Hickory native Joe Brannock is running for Hickory City Council, Ward 5. Joe is a graduate of Hickory High School and Appalachian State University. After graduating, he worked for Congressman Cass Ballenger and later for Sen. Richard Burr as the Senator's Western Regional Director. Since then he’s taken on a role in the family-owned business with his brother.
"I've always been interested in politics, but more important is my dedication to public service. Whether as a Senate staffer, my role with the Catawba County School System or even as a sports official with Parks & Rec., working in the community and having a positive, direct interaction with the public has always been important to me."
"I served on the City's Airport and Rental Property Taskforces. I was an earlier advocate of the city taking a more hands-on management style regarding the airport. Today, by the City's own account, the airport is in the best financial shape ever because the City is now managing the airport FBO directly."
Brannock believes that Hickory is changing, but our leader's priorities and styles are not.
"We're losing the 24 to 44-year olds faster than anywhere in the state. We need younger leaders who understand the problems facing the next generation."

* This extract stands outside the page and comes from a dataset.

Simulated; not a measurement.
{"formula": "SnO2", "space_group": "Pa-3", "property": "surface energy and band edges", "of": {"face": "(1 1 0)", "termination": "O, with Sn2O2 at 0.65 Å beneath it as cut"}, "method": {"name": "r²SCAN on a slab, with HSE06 for the band edges that are marked so", "program": "dft", "known_error": "In our tests on ten faces, ionisation energies were on average 0.4 eV off in HSE06 and 0.8 in r²SCAN, and up to 1.1 and 1.7 too low (MgO), and seven faces' affinities 0.3 and 0.4 eV off on average, and up to 0.9 and 1.2; the surface energy is untested."}, "notes": ["The band edges are the crystal's own, and leave out the face's states in the gap.", "The cut breaks 16.3 Sn–O (2.08 Å) bonds per nm², for the two new faces together.", "The slab is bare and stoichiometric. A learned potential (PET-OMat) chose its cut and starting positions, from which r²SCAN relaxed it, with its middle held. A reconstruction may have been missed.", "The values leave out spin–orbit coupling.", "The remaining notes are on the crystal's structure and ground state.", "The gap of an oxide of Zn, Cd, In or tetravalent Sn in r²SCAN is often half the real one."], "structure": {"cell": {"a": 5.101}, "sites": [["Sn", "4a", 0, 0, 0], ["O", "8c", 0.3397, 0.3397, 0.3397]], "relaxed_in": "r²SCAN", "starting_structure": "a calculated one from the Materials Project", "slab": {"atoms": 60, "thickness_A": 18.0, "surface_cell": {"a": 5.1, "b": 7.21, "gamma": 90.0}}}, "values": {"surface_energy_J_per_m2": 1.69, "ionisation_energy_eV": 7.52, "electron_affinity_eV": 5.93, "ionisation_energy_hse06_eV": 8.3, "electron_affinity_hse06_eV": 5.73, "gap_at_face_eV": 0.85, "filled_surface_states_above_valence_top_eV": 0.75, "tensile_surface_stress_averaged_over_directions_N_per_m": 2.0, "outer_atoms_move_out_from_slab_middle_A": {"O": 0.12}}, "measured": ["Measured on SnO2 (P42/mnm): electron affinity 4.8 eV.", "Measured on SnO2 (phase not stated): electron affinity 4.3 eV (conduction band minimum relative to vacuum).", "Measured on SnO2 (P42/mnm): ionisation energy 7.9 eV.", "Measured on SnO2 (P42/mnm): ionisation energy 7.9 eV (valence band maximum relative to vacuum).", "Measured on SnO2 (P42/mnm): ionisation energy 8.6 eV."], "ground_state": {"method": "r²SCAN", "program": "dft", "energy_above_hull_meV_per_atom": 99, "magnetic_order": "none"}, "notes_on_the_results": {"notes": ["The remaining notes are on the crystal's structure and ground state.", "The crystal lies 99 meV per atom above another structure of this formula, one from the Materials Project in space group P4_2/mnm."]}, "run_times": {"this_property": ["The learned potential PET-OMat, first guess at the structure, which DFT may not use (12 atoms): 9 s on 4 vCPUs (Intel Xeon).", "The learned potential PET-OMat, screening and relaxations of candidate slabs, 3 runs (at most 128 atoms): from 55 s (1 face) to 3.9 min (9 faces) on 16 vCPUs, summing to 6.2 min.", "r²SCAN relaxation in a fixed cell (48 atoms, 9 k-points, cell with vacuum, 6 steps): 62 s on 4 vCPUs (Intel Xeon Platinum 8488C).", "r²SCAN relaxation in a fixed cell, 5 runs (cell with vacuum): from 12 s (24 atoms, 16 k-points, 5 steps) to 33 s (60 atoms, 12 k-points, 5 steps) on 16 vCPUs (AMD EPYC), summing to 1.8 min.", "r²SCAN single point, 11 runs: from 4 s (12 atoms, 81 k-points) to 38 s (36 atoms, 12 k-points, cell with vacuum) on 4 vCPUs (AMD EPYC), summing to 3.6 min.", "r²SCAN single point, 2 runs (cell with vacuum): 12 s (72 atoms, 9 k-points) and 40 s (60 atoms, 24 k-points) on 16 vCPUs (AMD EPYC).", "r²SCAN single point with band energies, 3 runs (cell with vacuum): from 15 s (72 atoms, 9 k-points, bands at 8 k-points) to 60 s (60 atoms, 24 k-points, bands at 22 k-points) on 16 vCPUs (AMD EPYC), summing to 1.8 min.", "r²SCAN single point with band energies, 2 runs (12 atoms, bands at 1 k-point): 5 s (5×5×5 k-mesh) and 5 s (54 k-points) on 4 vCPUs (AMD EPYC).", "HSE06 single point with band energies (12 atoms, 5×5×5 k-mesh, bands at 1 k-point): 12 s on 16 vCPUs (AMD EPYC).", "HSE06 single point, 3 runs (cell with vacuum): from 24 s (24 atoms, 9 k-points) to 72 s (36 atoms, 12 k-points) on 16 vCPUs (AMD EPYC), summing to 2.2 min.", "Together these used 3.8 vCPU-hours.", "These runs were for 3 cuts of its faces together."]}}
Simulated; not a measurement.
{"formula": "CdP2", "space_group": "I4_122", "property": "point defect", "of": {"defect": "P vacancy"}, "method": {"name": "r²SCAN supercell at one k-point, searched from several starting structures in PBEsol, corrected for its size, and set against HSE06's band edges", "program": "VASP 6.6.1, with our DFT code for the band edges and the permittivity, and pydefect 0.10.1 for the correction"}, "notes": ["Charges from +3 to −1 were calculated, in a supercell of 48 atoms whose images lie 11.0 Å apart. There, at one mean-value k-point, away from Γ, VASP relaxed 14 defect structures with PBEsol, and then, with r²SCAN, the best at each charge that the defect held. A relaxation stops, often at its first step in the second functional, once it is predicted to gain under 4 meV more in the first or 8 meV in the second, and that gain is counted. One that runs out of steps may have up to 50 meV left. The size correction (after Kumagai and Oba) uses a static permittivity of 12.7 to 14.9 by axis."], "caution": "Some of these results are doubtful; see the notes after them.", "values": {"host_band_gap_eV": 1.37, "stable_charges": [1, -1], "further_charges_may_be_stable": true, "transition_levels": [{"charges": "+1/-1", "above_valence_band_eV": 1.26, "below_conduction_band_eV": 0.11}], "formation_energy_with_fermi_level_at_valence_band_top_eV": {"+1": 0.73, "-1": 3.26}, "formation_energy_with_fermi_level_in_mid_gap_eV": 1.42, "growth_for_these_energies": {"favours_the_defect": "most", "chemical_potentials_from_elements_at_0_K_eV": {"P": -0.23}, "in_equilibrium_with": ["solid Cd₃P₂ from the Materials Project"]}, "opposite_growth": {"chemical_potentials_from_elements_at_0_K_eV": {"P": -0.08}, "in_equilibrium_with": ["solid CdP₄ from the Materials Project"], "adds_to_formation_energy_eV": 0.15}}, "structure": {"cell": {"a": 7.75, "c": 4.481}, "sites": [["Cd", "4a", 0, 0, 0], ["P", "8f", 0.4234, 0.25, 0.125]], "relaxed_in": "r²SCAN", "starting_structure": "a calculated one from the Alexandria database"}, "ground_state": {"method": "r²SCAN", "program": "our DFT code", "energy_above_hull_meV_per_atom": 20, "magnetic_order": "none"}, "notes_on_the_results": {"notes": ["Aligned by the mean electrostatic potential, HSE06's valence-band top lies 0.26 eV below r²SCAN's, and its conduction-band bottom 0.12 eV above r²SCAN's, whose gap is 0.99 eV with the supercell's settings. Unless it is said below, a deep level stays put while those edges move, so its depth changes by that edge's shift.", "The level (+1/−1) takes more than one electron at once, but there the charge 0 lies 0.09 eV higher by a hydrogen-like estimate, so near that a negative U isn't shown.", "At a charge of +1, its 2 nearest P (at first 2.21 Å away) move about 0.5 Å inwards, and its 2 nearest Cd (at first 2.63 Å away) move about 0.4 Å outwards, and two P have formed a bond of 2.29 Å. At a charge of −1, its 2 nearest P (at first 2.21 Å away) move by up to 0.1 Å outwards and 0.1 Å inwards, and its 2 nearest Cd (at first 2.63 Å away) move by up to 0.2 Å outwards and 0.3 Å inwards.", "The level (+1/−1) lies so near the conduction-band bottom that the charge −1 may not be stable.", "The remaining notes are on the crystal's structure and ground state.", "The crystal lies 20 meV per atom above another structure of this formula, one from the Materials Project in space group P4_12_12.", "At its size, the gap in r²SCAN is typically 20 to 40% too narrow, by our tests, and can be under half the real one."], "on_the_method": {"known_error": "This sort of defect wasn't checked systematically, but donors' levels deeper than 0.1 eV were 0.4 eV from measured ones on average, and anion vacancies' 0.6 eV; formation energies were 0.5 eV off for Schottky and Frenkel pairs, nearly all in halides, and a like calculation of neutral oxygen vacancies was 0.8 eV off."}}, "run_times": {"this_property": ["Our DFT code, r²SCAN single point (6 atoms, 81 k-points): 5 s on 4 vCPUs (AMD EPYC).", "Our DFT code, HSE06 single point with band energies (6 atoms, 6×6×6 k-mesh, bands at 1 k-point): 45 s on 16 vCPUs (AMD EPYC).", "Our DFT code, r²SCAN single point with band energies (6 atoms, 192 k-points, bands at 4 k-points): 8 s on 4 vCPUs (AMD EPYC).", "Our DFT code, r²SCAN DFPT Γ-point phonons, permittivity and Born charges with their ground state (6 atoms, 108 k-points, 9×9×9 k-mesh for the density and further k-points of its own for the field's response): 92 s on 4 vCPUs (AMD EPYC).", "pydefect, finite-size charge corrections, 13 runs: 2 to 3 s each on 4 vCPUs, summing to 34 s.", "Its runs, timed or not, include those on the perfect crystal, and any on an element, but not those behind its hull of competing phases."]}}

There are too many barriers-to-entry regarding public service.
“It seems the same people are appointed to advisory boards, while too many elected officials run unopposed. During the past decade, of the roughly 20 Council races only six were contested. Of those, only two new councilmen were elected.”
"We need fresh new ideas. Having incumbents serve 12, 18, even 30+ years prevents that. That’s why I support term limits for Hickory City Council and pledge to serve only two terms. I want to serve, but I don't want to create the same barrier for younger leaders who follow me."
"I believe in Hickory's neighborhoods. Sally Fox dedicated much of her service to improving neighborhoods. I want to take up that calling and reinvent the neighborhood associations for Hickory's future. I propose strengthening the existing neighborhood associations by assisting them to become individual non-profits."
Brannock believes this would provide more funding opportunities. Currently, associations are heavily dependent on the City to fund improvement plans. Through their own non-profit status, each association would be eligible to apply directly for federal and state grants, helping to alleviate their reliance on the City.
"Neighborhood non-profits would also create a way for local businesses to invest directly in communities they serve and enjoy a tax benefit. It's a win for the City, the neighborhood, and business."
Brannock believes with a renewed interest in the neighborhood associations would come a 'training ground' for new leaders to begin their path to elected office.
"I was born and raised here. I want my daughter to have the same opportunities I had growing up here. I love Hickory and the people. That's why I'm stepping forward with energy and ideas and asking for the voter's support in electing me to Hickory City Council."